Distractions - get the facts

Taking your eyes off the road for just two seconds can have devastating consequences.

On average 25 people are killed and 1235 seriously injured each year on Queensland roads as a result of crashes where driver distraction played a part1.

However, the true extent to which distractions (including mobile phones) contribute to road crashes is likely to be higher because drivers may not admit to police they were distracted at the time of the crash.

Despite the dangers, approximately 70% of Queenslanders admit to using their mobile phone illegally in the car2.

The facts

  • Using a mobile phone while driving multiplies your risk of a serious crash by four3.
  • Research shows using a mobile phone while driving can be as risky as drink driving4.
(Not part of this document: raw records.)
[vdW-DF-cx] trigonal BiTeF (space group P3m1): E_f = -1.18 eV per atom
[DFT-PBEsol] MgPd2Cd3 (space group P6/mmm): bulk modulus = 90 GPa
[HSEsol] HfZrRu2Sb2 (space group P-4m2): calculated energy gap = 0.00 eV
[DFT (LDA)] orthorhombic Sn2SSe (space group Pmn21): Γ-point frequency of the computational cell's topmost phonon branch = 249.6 1/cm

Simulation summary

ωB97M-V//ωB97X-D3(BJ) predicts that SOF2⁺ → SF2⁺ + O (gas phase) (remark: not checked against measurements) has a dissociation energy at 0 K of 3.31 eV.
Calculated properties

V6Ga2C in I4/mmm
functional: SevenNet-l3i5 (machine-learned potential)
remark: doubtful: it relaxed to a cell whose proportions differ from the given one's by over 8%
atomic volume: 13.0 Å3/atom

BaSr2Cd6N6 in P-31m
functional: N12
computed Eg: 0.00 eV

TiPdZnAl in F-43m, no. 216, neutral Al vacancy, 32-atom cell
functional: r2SCAN meta-GGA
average nearest-neighbor outward relaxation at the defect site: -0.381 angstrom
maximum change in position of a host atom: 0.734 angstrom

Zr3Nb2Ge3 in P6_3/mcm, no. 193, substitutional Sn impurity at the Ge site, 1 in 12
functional: r2SCAN meta-GGA
electronic density of states near the Fermi level (within about 0.4 eV): 0.548 states/eV per atom

orthorhombic LaYO3 in Pnma, Lu substituting for Y, 1 in 8
functional: r2SCAN+rVV10
substitutional energy: -0.09 eV

Sc4TiN4 in I4/m, no. 87, substitutional W impurity at the Sc site, 1 in 16
functional: HSE06 hybrid DFT
electronic density of states near the Fermi level (within about 0.4 eV): 0.336 states/eV per atom

FeNi5 in Cmmm
functional: MEAM (force field)
atomic volume: 11.1 Å3/atom

beta-Sr2SiO4, substitutional Ba impurity at the Sr site (8-fold site), 1 in 8
functional: SevenNet-l3i5 (machine-learned potential)
substitutional energy: 0.48 eV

Calculated properties

revTPSS gives Pb4SO3 (space group P-43m) an E_f of -0.7 eV atom⁻¹.

MACE-MPA-0 (machine-learned potential) predicts that Fe3U2Ge (space group P63/mmc, no. 194) has an E_f of -0.3 eV atom⁻¹.

r²SCAN+rVV10 gives Pb2CdMgO4 (space group Pmm2, no. 25) (remark: doubtful: it includes the strain energy of another functional's geometry) an E_f of -1.5 eV atom⁻¹.

DFT-PBEsol gives IrSr3O6 (space group Fm-3m, no. 225) (remark: doubtful) an E_f of -2.0 eV atom⁻¹.

DFT-r2SCAN gives W3VCrN5 (space group R3m) (remark: not the ground state) an E_f of -0.4 eV atom⁻¹.

DFT-HSE06 gives Mg2Pd5P2 (space group P4/mmm) an E_f of -0.8 eV atom⁻¹.

DFT (LDA) predicts that Al5LiIr6 (space group Cmmm, no. 65) (remark: doubtful: it includes the strain energy of another functional's geometry) has an E_f of -0.9 eV atom⁻¹.

Experimentally, Ta2C (P-3m1) has a formation enthalpy of -51 kcal/mol (298 K). TPSS gives α-Ta2C (space group P-3m1) (remark: doubtful: it includes the strain energy of another functional's geometry) an E_f of -0.7 eV atom⁻¹.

DFT results

| crystal | case | theory | remark | segregation energy ΔE_seg from a bulk W substitutional site (negative if bound) [eV] |
|---|---|---|---|---|
| bcc W Σ3 (112)[1-10] symmetric tilt grain boundary containing F solute | on a W site at a distance of 0.7 Å from the grain boundary plane, 1 solute atom per 0.74 nm² of boundary | r²SCAN | this method missed its lab check | -1.15 |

Using a mobile phone increases your risk of a crash – by four times

Driving is a task that requires all your attention. Using a mobile phone while driving – especially texting – is distracting and can lead to5:

  • riskier decision making – using a mobile phone while driving affects judgement and concentration
  • slower reactions – you generally have a slower reaction when using a mobile phone, particularly when you’re deep in conversation. You may take longer to respond to traffic signals or completely miss them
  • slower, less controlled braking – during a mobile phone call, your brake reaction time is slower and you brake with more force and less control. This results in shorter stopping distances between you and the car in front
  • not being alert to surroundings – when using a mobile phone, we spend less time checking mirrors and what’s going on around us. This affects our ability to monitor and negotiate traffic safely.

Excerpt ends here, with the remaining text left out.